A Spaniard loves salt like a Swede loves surströmming.
It’s in their blood. They are the masters of curing things, from hams to fish eggs.
Put the two together and you achieve heavenly levels of sustenance symbiosis.
Does it make the ham taste like fish, as my friend John Mariani says, or does the salty sourness of the ham provide a dense counterpoint to the bracing, tiny explosions of seafood salinity that the sturgeon eggs provide?
We think the latter. We also think that nothing goes better with a savory-saline manzanilla sherry than that little nibble shown above.

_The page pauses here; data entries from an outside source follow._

* Ca2Sc2(B2O5)(BO3)2 [P-1, triclinic]: ML-r2SCAN (remark: without LO-TO splitting) top zone-centre optical mode 1393 cm^-1
* PbBi12O20 [I23], interstitial O, in the growth that favours it most: ML-r²SCAN with HSE06 band edges (remark: further charges may be stable) defect formation energy E^f for a mid-gap Fermi level 1.66 eV
* BaAg2GaO4 [I222], neutral O vacancy, O-rich: ML-r2SCAN E_form 1.46 eV
* amorphous Ge33Si32Se35: an ML model of a learned potential mass density (ρ) 4.01 g cm⁻³
* a-Fe0.77Cu0.1Cr0.09Ti0.04: ML-r2SCAN (remark: a learned potential made the glass) E_form 0.19 eV/atom
* In3C2F [Pnma, orthorhombic]: ML-r2SCAN ΔHf -0.35 eV/atom
* Mo(110)/BaO-terminated BaZrO3(001) (cubic perovskite type) stack: ML-r²SCAN+rVV10 (remark: this method failed a lab check) work of separation W_sep 0.93 J m-2
* β-Al0.75In0.5Ga0.75O3/β-Al1.25In0.5Ga0.25O3 interface, pseudomorphic on β-Ga2O3(001): an ML model of a dielectric-dependent hybrid + SOC (remark: this method failed a lab check) valence-band edge of β-Al0.75In0.5Ga0.75O3 above that of β-Al1.25In0.5Ga0.25O3 0.22 eV
* Sb(0001) on La2SiO5(−101) (X1 oxyorthosilicate structure): ML-r²SCAN+rVV10 with HSE06 band edges electron injection barrier 3.51 eV
* a-Zr0.41Sc0.3Si0.29: ML-r2SCAN (remark: a learned potential made the glass; the modulus is about 15% above a fully relaxed glass's) Young's modulus (Y) 103 GPa
* HfPd3/GaN(10-10) contact: ML-r²SCAN with HSE06 band edges (remark: this method failed a lab check) electron injection barrier 0.94 eV
* beryllium titanium selenide Be3TiSe5 [I4/mcm, tetragonal]: ML-r2SCAN bulk modulus B0 48.8 GPa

Unless its a spot of champagne, or a tickle-your-nose albariño. There’s something about the nutty aromas of these fresh, citrus-toned whites from the Rias Baixas (pronounced “ree-ahs bai-chas”) that marries perfectly with this ham and these eggs.
The ham, of course, was an Jamón ibérico de pata negra de bellota — the world’s greatest ham from the world’s most famous black-footed pig.
It is famous for a reason. Because nothing on earth competes with its density, richness and haunting, nut-like flavor.
That caviar was no slouch, either. It being the biggest, briniest, sweetest fish eggs we’ve eaten since Caspian Sea caviar was banned in 2005.
Was it the best mini-bite of food we had all summer? By a country mile.
Do the Spanish know their salt? You bet your lutefisk they do.